Interesting facts that didn't make it into my journal
After about a year, I stopped buying shaving cream. I'd shave using soap and water.
In Region VIII, fully flushing toilets are rare. The most common toilet is just a bowl with no tank or seat. When you're done your business, you dump a bucket of water in the bowl, and it washes everything down.
In Almeria, there was a kitten that would hang around our house and beg for food. We named it after a piece of modern art I drew on our chalkboard: Thwartations.
Shortly after being transferred to Dulag, I stopped wearing my glasses. It was the rainy season, and my glasses were constantly wet, either from rain or sweat. I could actually see better without my glasses. For the remainder of my mission, I only ever wore them to zone conferences and for the flights home.
Several years after my mission (2004 or 2005), I was standing in line behind a young couple in Safeway. The husband, who was obviously American by his accent, was talking to the cashier about what Safeway was like in the States. He seemed very familiar to me, but I couldn't figure out where I would have known this tall, red-headed American from. It wasn't until he had already left the store that I realized it was Elder Hughes, one of my companions in Isabel.

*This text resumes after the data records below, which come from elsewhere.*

{"compound": "cubic perovskite CsPbCl3", "system": "geometry optimized at the r²SCAN+rVV10 level", "method": "HSE06 with spin-orbit coupling", "computed band gap [eV]": 1.36}
{"compound": "rock-salt MgS", "space_group": "Fm-3m", "expt.": "volume = 17.61 Å³/atom (diffraction)", "method": "RPBE", "volume [Å³ per atom]": 18.4}
{"compound": "B20 PtAl", "space_group": "P213", "expt.": "formation enthalpy = -47.95 kcal/mol (298 K)", "method": "revPBE", "formation energy [eV per atom]": -1.03}
{"compound": "BeBr2", "space_group": "Ibam, No. 72", "expt.": "volume = 26.77 Å³/atom (diffraction)", "method": "r2SCAN-L", "volume [Å³ per atom]": 28.1}
{"compound": "CuSiO3·H2O", "space_group": "R-3, No. 148", "expt.": "band gap = 3.8 eV (rhombohedral dioptase, hexahydrate, powder, 300 K, UV-VIS reflectance)", "method": "r2SCAN0", "computed least direct gap [eV]": 6.27}
{"compound": "CsOH", "space_group": "Cmc21, No. 36", "expt.": "CsOH (II): formation enthalpy = -407 kJ/mol, or -1.41 eV/atom", "method": "r2SCANh", "formation energy [eV per atom]": -1.40}
{"compound": "CaB6", "space_group": "Pm-3m, No. 221", "method": "LDA", "elastic constant C33 [GPa]": 461, "elastic constant C44 [GPa]": 39.8, "elastic constant C66 [GPa]": 39.8}
{"compound": "hexagonal LaBr3", "system": "geometry optimized at the r²SCAN+rVV10 level", "expt.": "band gap = 5.9 eV", "method": "CAM-B3LYP", "computed least direct gap [eV]": 7.60}
{"compound": "Ga4SnS7", "space_group": "Pc", "expt.": "band gap = 3.1 eV", "method": "r2SCAN0", "computed band gap [eV]": 4.21}
{"compound": "LiGaS2", "space_group": "Pna21", "expt.": "band gap = 4.15 eV", "method": "r2SCAN", "computed least direct gap [eV]": 3.65}
{"compound": "K2SO4", "space_group": "Pnma, No. 62", "expt.": "a = 7.422, b = 5.723, c = 9.998 Å (15 K, diffraction, on the paper's own axes)", "method": "SCAN", "lattice constant a [Å]": 7.423, "lattice constant b [Å]": 5.702, "lattice constant c [Å]": 9.978}
{"compound": "Zn2GeO4", "space_group": "R-3, No. 148", "expt.": "volume = 13.41 Å³/atom (diffraction)", "method": "MS2", "volume [Å³ per atom]": 13.3}
{"compound": "Ba3Er2P4S16", "space_group": "Pbcn, No. 60", "expt.": "a = 19.078, b = 10.241, c = 12.568 Å (293 K, diffraction, on the paper's own axes)", "method": "vdW-DF-cx", "lattice constant a [Å]": 18.900, "lattice constant b [Å]": 10.157, "lattice constant c [Å]": 12.491}
{"compound": "HgF2", "space_group": "Fm-3m", "method": "OFR2", "computed least direct gap [eV]": 0.87}
{"compound": "Na2Ti2As2O", "space_group": "I4/mmm", "expt.": "a = 4.07, c = 15.288 Å", "method": "r2SCAN0", "lattice constant a [Å]": 4.105, "lattice constant c [Å]": 15.073}
{"compound": "perovskite NaMgF3", "space_group": "Pnma, No. 62", "expt.": "formation enthalpy = -1716 kJ/mol (298 K)", "method": "vdW-DF3-opt2", "formation energy [eV per atom]": -3.40}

When I was in the MTC, a nice Parker pen showed up in our district's mail box with a piece of paper taped to it with my name on it. We had no idea who gave it to me, and I had never seen the pen before. I used the pen for my entire mission (you could buy refills for the ink). In Isabel, I was telling the story of the pen mysteriously being delivered to me in the MTC to Elder Hughes, and when I was done, he said, "That was me." He and I never met each other in the MTC. He had borrowed someone's pen for a moment, and when he was done with it, the owner of the pen was gone. He thought that the elder's name had been MacKenzie, so he looked at the list of missionaries at the post office and saw Elder MacKenzie, so he taped a note to the pen (it was nice, so he wanted to return it to it's rightful owner) and mailed it to me.
I was eaten alive by mosquitoes in the first couple of weeks of my mission. They weren't so bad for the remainder of my mission. Ever since I've been back in Canada, I'm immune to mosquito bites. I can stand in a cloud of mosquitoes and come away with no itching or irritation. They do bite me; I've watched them do it. But the bites don't itch.
Out of the nine places I lived in, only three had actual showers rather than just a bucket of water that you dipped water out of. Neither of these showers had hot water. They were in Isabel, Almeria, and Calbayog.
I once had so much Pintora Bubble Gum (gum that dyes the inside of your mouth) that I had blue poop the next day.
To this day, my mutilated big toe frightens small children.
One night in Albuera, Elder Roberts and I were walking home. It was a dark, rainy night. As we were getting close to our house, the only light was an outdoor fluorescent light a couple of blocks away. A combination of the dark, the rain on my glasses, and the light in the distance blinding me to anything close up resulted in me walking face-first into a gate.
On the way home, I flew from Hong Kong to San Francisco. The plane left Hong Kong at 11:30 in the morning. It arrived at San Francisco at 8:30 that same morning. Flying across the International Date Line is weird.
Somehow, this story didn't make it into my journal.
In my first area, the women who ran the store close to our house called me Elder Cheeks-So-Rosy because I have such a red complexion, especially in extreme heat. Another common name was Elder Ma15. Filipinos have a hard time pronouncing MacKenzie properly (they don't have the letter Z in their alphabet, and they never pronounce the letter E the way it's pronounced in my name), so they would say the Makinse, which means "will turn 15." They would usually follow this up with "diri pa makatorse", which means "not yet 14." In Borongan, we made ourselves zone T-shirts, each of which had our last name and a number on the back. I had them just put "Mac" as my name, and then I chose the number 15.